Larry Sanger writes "Geeks are supposed to be, if anything, intellectual. But it recently occurred to me that a lot of Internet geeks and digerati have sounded many puzzlingly anti-intellectual notes over the past decade, and especially lately. The Peter Thiel-inspired claim that college is a waste of time is just the latest example. I have encountered (and argued against) five common opinions, widely held by geeks, that seem headed down a slippery slope. J'accuse: 'At the bottom of the slippery slope, you seem to be opposed to knowledge wherever it occurs, in books, in experts, in institutions, even in your own mind.' So, am I right? Is there a new geek anti-intellectualism?"
Don't confuse anti-academicism with anti-intellectualism. People are just as interested in learning as they ever were, but the monopoly on higher education held by the university system for the last couple centuries is crumbling in the face of the freer exchange of ideas offered by the internet.
Universities are in the content delivery and certification business. They're suffering the same internet-related issues as other content delivery systems as other options become viable. (Khan Academy, anyone?) But worse for them, they've allowed their certification standards to steadily be weakened, while at the same time raising their prices far faster than inflation. Faced with paying ridiculous prices for weak degrees when free options abound, it's hardy surprising that many choose to opt out.
With reasonable men I will reason; with humane men I will plead; but to tyrants I will give no quarter. -- William Lloyd
The Peter Thiel-inspired claim that college is a waste of time is just the latest example.
I think you should be concerning yourself about whether college may be showing signs of anti-intellectualism. I think you could make some strong arguments that it is, and that its importance and utility has diminished.
It didn't take long to start discussing the definition of a geek.
Any what is the definition? Are you saying that someone who spends all his time sitting in a library and reading every book about insects is not a geek? On the other hand, if you spend all your money and free time trying to build your own wind turbine then you're also a geek.
What is the conclusion? Either there is no definition, or any definition is broad enough to be useless.
One thing is clear: Chuck Norris is not a geek.
I think the larger point is that spending 4 years in college doesn't make someone a geek,
Given that college is considered an intellectual pursuit, and geeks look down on people with college as having been "spoon fed" and it can't make one more geeky (I'm a geek with an MBA, so fuck you anti-intellectual geeks), it seems you are not disagreeing with the premise that geeks are anti-intellectual. The only exception to the "geeks look down on those with degrees" I've seen here is that engineering degrees are tolerated because they are required to be engineers, which is inherently geeky.

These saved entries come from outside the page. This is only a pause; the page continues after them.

DFT-PBEsol gives La2TiVO6 (Fm-3m) (remark: doubtful: it includes the strain energy of another functional's geometry) a ΔHf of -3.2 eV/atom.

SevenNet-l3i5 (machine-learned potential) gives MoN2Ti (R-3m, rhombohedral) an elastic constant C44 of 104.9 GPa.

DFT (LDA) predicts that Co5PtSi3 (Amm2, orthorhombic) (on the lattice of PtPd5Si3) has a magnetic moment per atom of 0.5 μB/atom.

rigid-ion Morse (force field) gives Ba3O9Sn2Zr (P4/mmm, tetragonal) (+1.2% biaxial strain in the (001) plane) an atomic volume of 15 Å3/atom.

DFT-PBEsol gives Au2BaSe2 (I4/mmm, tetragonal) a polycrystalline shear modulus in the Voigt-Reuss-Hill approximation of 16.39 GPa, a Young's modulus (Voigt–Reuss–Hill average) of 45.50 GPa, an elastic constant C11 of 97.01 GPa, an elastic constant C12 of 50.79 GPa, an elastic constant C13 of 55.96 GPa and an elastic constant C33 of 89.14 GPa.

DFT (LDA) predicts that O6SiTe2 (P21/c, monoclinic) has a ⟨d⟩ from the Te site to its 3 NNs of 1.918 Å.

DFT-PBE predicts that CrNiP (Pnma, orthorhombic) has a magnetic moment per atom of 0.9 μB/atom. When it is measured, the saturation moment per atom is 0.272 μB (polycrystal, 4.2 K, SQUID magnetometry).

DFT-PBE gives MgCuF4 (Cmmm) (on the lattice of MgMnF4) an average DOS within approximately ±0.2 eV of the Fermi level of 0.606 states/eV per atom, a spin polarization P close to the Fermi level of -100 % and a highest spin moment of any atom of 0.742 μ_B.

DFT-PBE predicts that Fe3Ni4 (C2/m) has a cell length a of 10.79 Å, a b-axis length of 2.527 Å, a lattice constant c of 6.186 Å, a density of 8.446 g/cc, a mean nearest-neighbour (NN) spacing of 2.485 Å and a cell angle beta (conventional cell) of 110.3 deg.

DFT-PBE predicts that MoTa (P4/nmm, tetragonal) has an average DOS within approximately ±0.2 eV of the Fermi level of 0.603 states/eV per atom, a mean Fermi velocity ⟨vF⟩ of 7.064 10⁵ m/s, a polarization-averaged intraband plasma energy of 7.300 eV, an ωp (basal plane) of 7.461 eV, a Drude ħω_p (c-axis component) of 6.968 eV and a direction-averaged ρλ of 7.362 10⁻¹⁶ Ω m².

DFT-PBE predicts that AuInSeTe (P3m1, trigonal) (at 2 GPa) has a cell length a of 4.417 Å, a lattice constant c of 7.161 Å, a density of 7.114 g/cc and a mean nearest-neighbour (NN) spacing of 2.648 Å.

DFT-PBEsol gives Cd2Pb2S5Sn (R3m, rhombohedral) a reciprocal of the direction-averaged inverse hole effective mass of 0.490 mₑ.

DFT-PBEsol predicts that BaO8P2Sn (P-3m1, trigonal) has a density of 4.183 g/cc, a mean nearest-neighbour (NN) spacing of 1.689 Å, a cell length a of 5.201 Å, a lattice constant c of 7.558 Å and a ⟨d⟩ from the Sn site to its 6 NNs of 2.023 Å. Experimentally, BaO8P2Sn (C2/m) has a density of 4.369 g/cm³ (single crystal, 298 K, X-ray density, single-crystal X-ray diffraction).

PET-OMat-S+D3(BJ) (machine-learned potential) gives AgAuTe (Cmcm, orthorhombic) (-4.5% uniaxial strain along [001]) (remark: doubtful: it relaxed to a cell whose proportions differ from the given one's by over 8%) an atomic volume of 23 Å3/atom.

vdW-DF-cx gives HgMg2O4Zn (P4mm, tetragonal) (remark: doubtful: it relaxed to a cell whose proportions differ from the given one's by over 8%) a ΔHf of -2.0 eV/atom.

DFT-PBE gives HfO8TiV2 (Cmm2, orthorhombic) (+1.2% uniaxial strain along [100]) an average DOS within approximately ±0.4 eV of the Fermi level of 0.367 states/eV per atom, a highest spin moment of any atom of 1.154 μ_B, a total energy per atom referenced to zero strain of 1.545 meV atom⁻¹ and a uniaxial stress (+ tensile, − compressive) of 3.842 GPa.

But then, I've found that the collection of "nerds" here (it is news for nerds after all) is not well representative of the nerds/geeks I've encountered in real life. And I'd say that geeks are anti-intellectual because so many geeks are inherently bad at school (a geek is a free-form learner and doer, and schooling is the opposite of free-form learning) and there is some jealousy between those who just can't do schooling and those who have completed a higher level. I know more than one geek millionaire that dropped out of college (and not in the "had an idea so I quit" sense, but the "failed all my classes so they didn't let me back in" sense) and went to work in tech. It wasn't that they weren't capable of learning all that college had to teach, but that they weren't capable of completing the classes in the structured environment required. Since a "real geek" would fail out of college (according to the geeks that fail or don't even try) then those that go on to get degrees must not be "real geeks."
And thus, anti-intellectualism is linked to geek-ness.